The Jurisprudence of Excellence

Prerequisites: No special background is required. Cross-registrants are welcome. Anyone seeking information about this course should feel free to contact Professor Scott Brewer at sbrewer@law.harvard.edu.

Exam Type: No Exam
Work for the course consists of class participation and a paper whose topic, to be agreed in consultation with the professor, is fairly related to course topics and discussions.

The inquiry of this course lies at the intersection of the concepts of excellence and contest.  Who deserves what, on the basis of what kinds of competitive measures (including for example formal competitions in sports, in litigation, in elections, in academic tests), is one of the most important and contentious issues in contemporary law, politics, and culture.  Ancient philosophers from many cultures have offered sustained inquiries into concepts of human excellence and the kinds of contests that ought to be used to measure it.  Since that time, ideas about competition, merit, and appropriate reward have been vitally important to political, moral, aesthetic, and legal philosophy.

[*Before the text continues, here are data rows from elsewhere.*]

Relaxed structures: AlB2N3

In AlB2N3 at 16 GPa, every N atom was replaced by P, As or Sb. Each began in the structure of AlB2N3, and the atoms and the lattice relaxed at 16 GPa within its symmetry.

AlB2P3 (Cmc21), at 16 GPa, relaxed in r2SCAN (VASP):
{"group": "Cmc2_1", "cell": {"a": 3.234, "b": 17.848, "c": 5.326}, "sites": [["Al", "4a", 0, 0.2223, 0.4864], ["B", "4a", 0, 0.0949, 0.0022], ["B", "4a", 0, 0.4482, 0.0013], ["P", "4a", 0, 0.0986, 0.3662], ["P", "4a", 0, 0.1969, 0.898], ["P", "4a", 0, 0.4514, 0.3709]]}

AlB2P3 (Cmc21), at 16 GPa, relaxed in PBE (VASP):
{"group": "Cmc2_1", "cell": {"a": 3.218, "b": 18.017, "c": 5.308}, "sites": [["Al", "4a", 0, 0.2211, 0.017], ["B", "4a", 0, 0.0947, 0.4976], ["B", "4a", 0, 0.4489, 0.4983], ["P", "4a", 0, 0.0976, 0.1331], ["P", "4a", 0, 0.1961, 0.6], ["P", "4a", 0, 0.4515, 0.1291]]}

AlB2As3 (Cmc21), at 16 GPa, relaxed in r2SCAN (VASP):
{"group": "Cmc2_1", "cell": {"a": 3.388, "b": 18.537, "c": 5.586}, "sites": [["Al", "4a", 0, 0.2226, 0.4906], ["As", "4a", 0, 0.1003, 0.3661], ["As", "4a", 0, 0.1989, 0.8965], ["As", "4a", 0, 0.4508, 0.3696], ["B", "4a", 0, 0.0959, 0.0019], ["B", "4a", 0, 0.4476, 0.0002]]}

AlB2As3 (Cmc21), at 16 GPa, relaxed in PBE (VASP):
{"group": "Cmc2_1", "cell": {"a": 3.382, "b": 18.755, "c": 5.582}, "sites": [["Al", "4a", 0, 0.2218, 0.4877], ["As", "4a", 0, 0.0996, 0.3669], ["As", "4a", 0, 0.1979, 0.8982], ["As", "4a", 0, 0.4511, 0.3695], ["B", "4a", 0, 0.0954, 0.0022], ["B", "4a", 0, 0.4481, 0.0005]]}

AlB2Sb3 (Cmc21), at 16 GPa, relaxed in r2SCAN (VASP):
{"group": "Cmc2_1", "cell": {"a": 3.642, "b": 20.195, "c": 6.048}, "sites": [["Al", "4a", 0, 0.2214, 0.4911], ["B", "4a", 0, 0.0953, 0.0018], ["B", "4a", 0, 0.4473, 0.0001], ["Sb", "4a", 0, 0.1009, 0.3663], ["Sb", "4a", 0, 0.1989, 0.898], ["Sb", "4a", 0, 0.4512, 0.3677]]}

AlB2Sb3 (Cmc21), at 16 GPa, relaxed in PBE (VASP):
{"group": "Cmc2_1", "cell": {"a": 3.637, "b": 20.351, "c": 6.038}, "sites": [["Al", "4a", 0, 0.2211, 0.0116], ["B", "4a", 0, 0.0949, 0.4979], ["B", "4a", 0, 0.4475, 0.4996], ["Sb", "4a", 0, 0.1006, 0.1329], ["Sb", "4a", 0, 0.1979, 0.601], ["Sb", "4a", 0, 0.4516, 0.1321]]}

Relaxed structures: SrCu2O2

In SrCu2O2, every Cu atom was replaced by Li or Au. Each began in the structure of SrCu2O2, and the atoms and the lattice relaxed within its symmetry.

SrAu2O2 (I41/amd), unstable to distortion according to a learned potential, relaxed in PBEsol (Quantum ESPRESSO):
{"group": "I4_1/amd", "origin": 2, "cell": {"a": 5.76, "c": 10.27}, "sites": [["Au", "8c", 0, 0, 0], ["O", "8e", 0, 0.25, 0.1403], ["Sr", "4b", 0, 0.25, 0.375]]}

Relaxed structures: Hf4C3N

In Hf4C3N, one N atom in 4 was replaced by B or S. All runs used one cell of 32 atoms, in which the atoms and the lattice relaxed.

B substituting for N in Hf4C3N (Cmmm), 1 in 4, relaxed in PBEsol (Quantum ESPRESSO):
{"group": "Immm", "cell": {"a": 6.505, "b": 9.199, "c": 13.016}, "sites": [["B", "2b", 0, 0.5, 0.5], ["C", "2a", 0, 0, 0], ["C", "2c", 0, 0, 0.5], ["C", "4i", 0, 0, 0.2515], ["C", "16o", 0.248, 0.2514, 0.1255], ["Hf", "4g", 0, 0.2486, 0], ["Hf", "4h", 0, 0.2465, 0.5], ["Hf", "8l", 0, 0.2506, 0.2499], ["Hf", "8m", 0.2467, 0, 0.1263], ["Hf", "8m", 0.2493, 0, 0.3747], ["N", "2d", 0, 0.5, 0], ["N", "4j", 0, 0.5, 0.2485]]}

S substituting for N in Hf4C3N (Cmmm), 1 in 4, relaxed in PBEsol (Quantum ESPRESSO):
{"group": "Immm", "cell": {"a": 6.546, "b": 9.244, "c": 13.075}, "sites": [["C", "2a", 0, 0, 0], ["C", "2c", 0, 0, 0.5], ["C", "4i", 0, 0, 0.2535], ["C", "16o", 0.2491, 0.2507, 0.1253], ["Hf", "4g", 0, 0.2489, 0], ["Hf", "4h", 0, 0.2363, 0.5], ["Hf", "8l", 0, 0.2516, 0.2511], ["Hf", "8m", 0.2347, 0, 0.1326], ["Hf", "8m", 0.2485, 0.5, 0.1243], ["N", "2d", 0, 0.5, 0], ["N", "4j", 0, 0.5, 0.2487], ["S", "2b", 0, 0.5, 0.5]]}
Relaxed structures: HfMnRhCo

In HfMnRhCo, every Co atom was replaced by Fe or Ni. Each began in the structure of HfMnRhCo, and the atoms and the lattice relaxed within its symmetry.

HfMnRhCo (F-43m), spin-polarized, relaxed in PBEsol (VASP):
{"group": "F-43m", "cell": {"a": 6.108}, "sites": [["Co", "4c", 0.25, 0.25, 0.25], ["Hf", "4a", 0, 0, 0], ["Mn", "4b", 0, 0, 0.5], ["Rh", "4d", 0.25, 0.25, 0.75]]}

HfMnRhCo (F-43m), spin-polarized, relaxed in revTPSS (VASP):
{"group": "F-43m", "cell": {"a": 6.129}, "sites": [["Co", "4c", 0.25, 0.25, 0.25], ["Hf", "4a", 0, 0, 0], ["Mn", "4b", 0, 0, 0.5], ["Rh", "4d", 0.25, 0.25, 0.75]]}

HfMnRhCo (F-43m), spin-polarized, relaxed in OFR2 (VASP):
{"group": "F-43m", "cell": {"a": 6.135}, "sites": [["Co", "4c", 0.25, 0.25, 0.25], ["Hf", "4a", 0, 0, 0], ["Mn", "4b", 0, 0, 0.5], ["Rh", "4d", 0.25, 0.25, 0.75]]}

HfMnRhCo (F-43m), spin-polarized, relaxed in WC (SIESTA):
{"group": "F-43m", "cell": {"a": 6.123}, "sites": [["Co", "4c", 0.25, 0.25, 0.25], ["Hf", "4a", 0, 0, 0], ["Mn", "4b", 0, 0, 0.5], ["Rh", "4d", 0.25, 0.25, 0.75]]}

HfMnRhFe (F-43m), spin-polarized, relaxed in OFR2 (VASP):
{"group": "F-43m", "cell": {"a": 6.104}, "sites": [["Fe", "4c", 0.25, 0.25, 0.25], ["Hf", "4a", 0, 0, 0], ["Mn", "4b", 0, 0, 0.5], ["Rh", "4d", 0.25, 0.25, 0.75]]}

HfMnRhNi (F-43m), spin-polarized, unstable to distortion according to a learned potential, relaxed in PBEsol (VASP):
{"group": "F-43m", "cell": {"a": 6.139}, "sites": [["Hf", "4a", 0, 0, 0], ["Mn", "4b", 0, 0, 0.5], ["Ni", "4c", 0.25, 0.25, 0.25], ["Rh", "4d", 0.25, 0.25, 0.75]]}

HfMnRhNi (F-43m), spin-polarized, unstable to distortion according to a learned potential, relaxed in revTPSS (VASP):
{"group": "F-43m", "cell": {"a": 6.154}, "sites": [["Hf", "4a", 0, 0, 0], ["Mn", "4b", 0, 0, 0.5], ["Ni", "4c", 0.25, 0.25, 0.25], ["Rh", "4d", 0.25, 0.25, 0.75]]}

HfMnRhNi (F-43m), spin-polarized, unstable to distortion according to a learned potential, relaxed in OFR2 (VASP):
{"group": "F-43m", "cell": {"a": 6.162}, "sites": [["Hf", "4a", 0, 0, 0], ["Mn", "4b", 0, 0, 0.5], ["Ni", "4c", 0.25, 0.25, 0.25], ["Rh", "4d", 0.25, 0.25, 0.75]]}

HfMnRhNi (F-43m), spin-polarized, unstable to distortion according to a learned potential, relaxed in WC (SIESTA):
{"group": "F-43m", "cell": {"a": 6.15}, "sites": [["Hf", "4a", 0, 0, 0], ["Mn", "4b", 0, 0, 0.5], ["Ni", "4c", 0.25, 0.25, 0.25], ["Rh", "4d", 0.25, 0.25, 0.75]]}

In this course we carefully consider theories of excellence, merit, and just reward, and the legal regulation of contests in various competitive settings.  Such settings include competitions for admission to colleges and professional schools, competitions for rankings (grades) within such schools, competitions for promotion in jobs, competitions in elections and litigation, and competitions among professional and amateur athletes. Readings will be of two basic types. (i) Works in legal theory and philosophy. (ii) Legal materials (administrative regulations, cases, statutes, constitutional provisions, including laws of equal protection and anti-discrimination) that regulate the kinds of competitions described above.